Data was collected by means of open-ended face-to-face interviews during 2013-2017. In total, 27 group and individual interviews were conducted with key respondents at the suppliers. 9 interviews were carried out at the Company Outdoor. Three workshops served the purpose for verification of the findings. A survey was conducted during the Supplier Day (see section 5). Answers to the survey were collected from 14 external suppliers to the Company Outdoor, involved in one NPD project. The suppliers were both located in Sweden and internationally. Data analysis followed the three flows of steps advised by Miles and Huberman [26], namely, data reduction, display, and conclusion. Within-case analysis was carried out [27].

4. Description of the OEM’s NPD process and the suppliers’ workflows

The following section shows the Company Outdoor’ NPD process and the suppliers’ workflows, and includes stages, and activities (inputs/output) of the processes which are considered critical for the success of the process integration. The suppliers’ workflows are controlled by a quality assurance document provided by the customer at the beginning of the collaboration. This document contains requirements for APQP (Advanced Product Quality Planning) and PPAP (production part approval process). These requirements are based on standards from the automotive industry and the Company Outdoor’s requirements.

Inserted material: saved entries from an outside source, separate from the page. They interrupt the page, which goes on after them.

Relaxed structures: Sr11LuO24

A second Lu atom was put on Sr sites at different distances from the first, in Lu-doped SrO2. All runs used one cell of 36 atoms, in which the atoms and the lattice relaxed.

Sr11LuO24 (Amm2), spin-polarized, relaxed in PBEsol:
{"group": "Amm2", "cell": {"a": 9.61, "b": 15.576, "c": 8.02}, "sites": [["Lu", "2a", 0, 0, 0.5267], ["O", "4d", 0, 0.0704, 0.7613], ["O", "4d", 0, 0.1049, 0.3124], ["O", "4d", 0, 0.2006, 0.3148], ["O", "4e", 0.5, 0.0476, 0.7984], ["O", "4e", 0.5, 0.1174, 0.3041], ["O", "4e", 0.5, 0.2126, 0.301], ["O", "8f", 0.238, 0.0474, 0.5317], ["O", "8f", 0.2486, 0.1188, 0.035], ["O", "8f", 0.2495, 0.214, 0.0317], ["Sr", "2b", 0.5, 0, 0.5058], ["Sr", "4c", 0.2383, 0, 0.8312], ["Sr", "4d", 0, 0.1694, 0.9992], ["Sr", "4e", 0.5, 0.1657, 0.0012], ["Sr", "8f", 0.2492, 0.1649, 0.3317]]}

Sr5LuO12 (Cm), close pair, relaxed in PBEsol:
{"group": "Cm", "cell": {"a": 7.951, "b": 15.368, "c": 9.64, "beta": 90.43}, "sites": [["Lu", "2a", 0.1971, 0, 0.616], ["Lu", "2a", 0.4835, 0, 0.819], ["O", "4b", 0.1825, 0.3003, 0.8732], ["O", "4b", 0.1943, 0.3973, 0.8697], ["O", "4b", 0.1983, 0.2863, 0.3721], ["O", "4b", 0.204, 0.0481, 0.3895], ["O", "4b", 0.2053, 0.3824, 0.3776], ["O", "4b", 0.2197, 0.0484, 0.872], ["O", "4b", 0.4224, 0.0822, 0.6451], ["O", "4b", 0.4652, 0.0479, 0.1373], ["O", "4b", 0.4672, 0.2863, 0.1208], ["O", "4b", 0.472, 0.3827, 0.1229], ["O", "4b", 0.4783, 0.3997, 0.6268], ["O", "4b", 0.4852, 0.3031, 0.625], ["Sr", "2a", 0.0032, 0.5, 0.3915], ["Sr", "2a", 0.1784, 0, 0.1252], ["Sr", "4b", 0.1644, 0.3282, 0.6225], ["Sr", "4b", 0.1659, 0.3387, 0.123], ["Sr", "4b", 0.495, 0.3364, 0.8727], ["Sr", "4b", 0.4991, 0.3345, 0.3737]]}

Sr5LuO12 (P1), middle pair, relaxed in PBEsol:
36
Lattice="-7.4549 -0.0515 0.0579 -3.6638 -0.0761 -8.1057 -0.0639 -9.479 -0.0648" pbc="T T T"
Sr -4.978 -3.68 -7.969
Sr -5.354 -8.224 -7.896
O -10.268 -8.396 -7.741
O -9.967 -3.698 -7.46
O -4.743 -1.251 -7.178
O -4.565 -5.985 -7.103
O -7.453 -7.128 -7.046
O -6.674 -3.95 -6.193
O -8.51 -1.15 -6.128
Sr -9.032 -8.21 -5.539
Lu -6.526 -6.13 -5.468
Sr -8.908 -3.611 -5.319
Sr -6.239 -1.164 -5.307
O -5.445 -8.275 -5.197
O -6.417 -3.629 -4.775
O -8.479 -5.911 -4.669
O -8.623 -1.173 -4.656
O -6.7 -8.272 -4.394
O -4.781 -6.089 -3.732
O -2.855 -8.292 -3.418
O -4.761 -1.053 -3.442
O -2.692 -3.536 -3.32
Lu -5.013 -8.254 -2.9
Sr -5.068 -3.609 -2.792
Sr -2.278 -5.931 -2.681
Sr -2.367 -1.164 -2.605
O -4.865 -6.041 -2.251
O -4.738 -1.09 -1.973
O -2.946 -8.258 -1.937
O -2.783 -3.585 -1.848
O -6.473 -8.298 -1.114
O -6.453 -3.606 -0.819
O -1.01 -5.929 -0.487
O -1.189 -1.13 -0.536
Sr -5.919 -6.044 -0.078
Sr -6.216 -1.173 -0.058

Sr5LuO12 (Pm), far pair, relaxed in PBEsol:
{"group": "Pm", "cell": {"a": 8.017, "b": 9.53, "c": 8.191, "beta": 113.37}, "sites": [["Lu", "1a", 0.2106, 0, 0.6596], ["Lu", "1a", 0.4681, 0, 0.3035], ["O", "1a", 0.1034, 0, 0.8979], ["O", "1a", 0.1859, 0, 0.0965], ["O", "1a", 0.3655, 0, 0.496], ["O", "1a", 0.4877, 0, 0.8488], ["O", "1a", 0.7563, 0, 0.2965], ["O", "1a", 0.9162, 0, 0.4695], ["O", "1b", 0.1026, 0.5, 0.9128], ["O", "1b", 0.1862, 0.5, 0.1099], ["O", "1b", 0.4813, 0.5, 0.62], ["O", "1b", 0.5046, 0.5, 0.8083], ["O", "1b", 0.7686, 0.5, 0.2649], ["O", "1b", 0.8385, 0.5, 0.4625], ["O", "2c", 0.1719, 0.266, 0.5229], ["O", "2c", 0.1946, 0.2334, 0.7079], ["O", "2c", 0.4826, 0.2307, 0.2203], ["O", "2c", 0.5678, 0.2289, 0.4168], ["O", "2c", 0.8234, 0.2462, 0.8912], ["O", "2c", 0.9019, 0.2488, 0.0881], ["Sr", "1a", 0.8165, 0, 0.0073], ["Sr", "1b", 0.1765, 0.5, 0.6506], ["Sr", "1b", 0.5009, 0.5, 0.3401], ["Sr", "1b", 0.8324, 0.5, 0.9938], ["Sr", "2c", 0.1612, 0.2482, 0.9937], ["Sr", "2c", 0.5026, 0.2285, 0.682], ["Sr", "2c", 0.8429, 0.2478, 0.3579]]}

The NPD process at the Company Outdoor progresses in stages. The NPD process consisted of 4 stages, namely specification, development, industrialisation and production stages. The industrialisation stage consists of pre-series runs and pilot series. The purpose with the pre-series runs (industrialisation stage 1) is to ensure the conformity between technical specifications and the components produced in equipment intended for series production. When all the components are technically and PPAP approved, the customer makes an assessment if the complete product can be released for manufacturing pilot, during the pilot series (industrialisation stage 2). This is followed by start of production (SOP), where the production rate is gradually increased.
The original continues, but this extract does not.